Are U.S. Treasury Bill Redemptions Taxable?
- Negotiable Treasury securities fall into three main categories: Treasury bonds, notes and T-bills. The T-bill is a short-term security that the Treasury Department issues with maturities of 13, 26 and 52 weeks. When the bonds mature, you redeem them. Financial institutions mainly purchase T-bills, but you may purchase them through a broker or by opening an account with the TreasuryDirect website.
- The Treasury Department sells T-bills at auction with the purchase price set at a discount off the face value. The discount is in increments of $100. For example, you might buy a 52-week $10,000 T-bill for 9,700. When you redeem the T-bill at maturity, you receive the face value. The difference is the interest you earn. In this example, the interest is $300, which works out to a 3.09 percent annual yield on the money you invested.
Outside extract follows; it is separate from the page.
r2SCAN+rVV10 predicts that La2Y4Sb3N2 [I4/mmm] has an imaginary part of the dielectric constant due to interband transitions at 0.5 eV of 15, an imaginary part of the dielectric constant due to interband transitions at 0.75 eV of 22, an imaginary part of the dielectric constant due to interband transitions at 1 eV of 12, an imaginary part of the dielectric constant due to interband transitions at 1.25 eV of 6.4, an imaginary part of the dielectric constant due to interband transitions at 1.5 eV of 4.3 and an imaginary part of the dielectric constant due to interband transitions at 2 eV of 6.8. r2SCAN+rVV10 gives LaTe [P6_3/mmc] an imaginary part of the dielectric constant due to interband transitions at 0.5 eV of 30, an imaginary part of the dielectric constant due to interband transitions at 0.75 eV of 22, an imaginary part of the dielectric constant due to interband transitions at 1 eV of 15, an imaginary part of the dielectric constant due to interband transitions at 1.25 eV of 10, an imaginary part of the dielectric constant due to interband transitions at 1.5 eV of 4.0 and an imaginary part of the dielectric constant due to interband transitions at 2 eV of 2.7. r²SCAN predicts that TbIr4B4 [P4_2/n] has an imaginary part of the dielectric constant due to interband transitions at 3 eV of 14 and an imaginary part of the dielectric constant due to interband transitions at 5 eV of 10. r²SCAN gives ZrRh4Al5 [P4/mmm] an imaginary part of the dielectric constant due to interband transitions at 3 eV of 11 and an imaginary part of the dielectric constant due to interband transitions at 5 eV of 6.6. r²SCAN gives CaYPdPt [Amm2] an imaginary part of the dielectric constant due to interband transitions at 3 eV of 12 and an imaginary part of the dielectric constant due to interband transitions at 5 eV of 5.6. r²SCAN predicts that YNb2Co2 [I4/mmm] has an imaginary part of the dielectric constant due to interband transitions at 0.5 eV of 21, an imaginary part of the dielectric constant due to interband transitions at 0.75 eV of 26, an imaginary part of the dielectric constant due to interband transitions at 1 eV of 27, an imaginary part of the dielectric constant due to interband transitions at 1.25 eV of 23, an imaginary part of the dielectric constant due to interband transitions at 1.5 eV of 21 and an imaginary part of the dielectric constant due to interband transitions at 2 eV of 20. r²SCAN gives V4W5 [C2/m] an imaginary part of the dielectric constant due to interband transitions at 3 eV of 21 and an imaginary part of the dielectric constant due to interband transitions at 5 eV of 21. r²SCAN predicts that La2Rh5P2 [P4/mmm] has an imaginary part of the dielectric constant due to interband transitions at 0.5 eV of 43, an imaginary part of the dielectric constant due to interband transitions at 0.75 eV of 41, an imaginary part of the dielectric constant due to interband transitions at 1 eV of 38, an imaginary part of the dielectric constant due to interband transitions at 1.25 eV of 39, an imaginary part of the dielectric constant due to interband transitions at 1.5 eV of 34 and an imaginary part of the dielectric constant due to interband transitions at 2 eV of 19. r²SCAN gives Cu8Sb [I4/mmm] an imaginary part of the dielectric constant due to interband transitions at 0.5 eV of 84, an imaginary part of the dielectric constant due to interband transitions at 0.75 eV of 77, an imaginary part of the dielectric constant due to interband transitions at 1 eV of 34, an imaginary part of the dielectric constant due to interband transitions at 1.25 eV of 16, an imaginary part of the dielectric constant due to interband transitions at 1.5 eV of 14 and an imaginary part of the dielectric constant due to interband transitions at 2 eV of 9.3. r²SCAN gives Ti6CoSe2 [P-62m] an imaginary part of the dielectric constant due to interband transitions at 3 eV of 18 and an imaginary part of the dielectric constant due to interband transitions at 5 eV of 7.5. r²SCAN predicts that FeCo3Ga2 [P4/mmm] has an imaginary part of the dielectric constant due to interband transitions at 3 eV of 13 and an imaginary part of the dielectric constant due to interband transitions at 5 eV of 7.6. r²SCAN gives LuPdSn [P-62m] an imaginary part of the dielectric constant due to interband transitions at 3 eV of 16 and an imaginary part of the dielectric constant due to interband transitions at 5 eV of 7.5. r²SCAN predicts that MgNi8 [I4/mmm] has an imaginary part of the dielectric constant due to interband transitions at 3 eV of 10 and an imaginary part of the dielectric constant due to interband transitions at 5 eV of 6.4. r²SCAN predicts that CuCoTe4 [C2/m] has an imaginary part of the dielectric constant due to interband transitions at 0.5 eV of 34, an imaginary part of the dielectric constant due to interband transitions at 0.75 eV of 40, an imaginary part of the dielectric constant due to interband transitions at 1 eV of 45, an imaginary part of the dielectric constant due to interband transitions at 1.25 eV of 48, an imaginary part of the dielectric constant due to interband transitions at 1.5 eV of 32 and an imaginary part of the dielectric constant due to interband transitions at 2 eV of 22. r²SCAN gives TbCoSi3 [I4mm] an imaginary part of the dielectric constant due to interband transitions at 0.5 eV of 39, an imaginary part of the dielectric constant due to interband transitions at 0.75 eV of 33, an imaginary part of the dielectric constant due to interband transitions at 1 eV of 23, an imaginary part of the dielectric constant due to interband transitions at 1.25 eV of 26, an imaginary part of the dielectric constant due to interband transitions at 1.5 eV of 34 and an imaginary part of the dielectric constant due to interband transitions at 2 eV of 26. r²SCAN predicts that WCr2Ni9 [P4/mmm] has an imaginary part of the dielectric constant due to interband transitions at 0.5 eV of 99, an imaginary part of the dielectric constant due to interband transitions at 0.75 eV of 66, an imaginary part of the dielectric constant due to interband transitions at 1 eV of 47, an imaginary part of the dielectric constant due to interband transitions at 1.25 eV of 40, an imaginary part of the dielectric constant due to interband transitions at 1.5 eV of 38 and an imaginary part of the dielectric constant due to interband transitions at 2 eV of 38.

- As T-bills are negotiable securities, they trade on the secondary bond market. If you purchase a T-bill on the secondary market and hold it until maturity, it is possible to realize a capital gain or loss, as the market price may be different from the issue price of the bond. For example, you may buy a 52-week T-bill with an issue price of $9,700 and a face value of $10,000 on the secondary market 26 weeks before it matures for $9,800. You will get $10,000 when you redeem the bond is redeemed -- an increase of $200. As half of the T-bill's lifespan elapsed before you purchased it, your interest earnings are $150 with the remaining $50 as a capital gain.
- T-bills are not subject to state or local taxes. However, you do have to pay federal income taxes on interest earnings and on any capital gains you realize. The Internal Revenue Service considers the interest on a T-bill as ordinary income and taxes it at the same rates as other earned income, such as wages. Any capital gain you realize is taxable as such. However, a capital gain on a T-bill will always be a short-term capital gain as the longest maturity, 52 weeks, is less than the holding time required to qualify for long-term capital gains tax rates.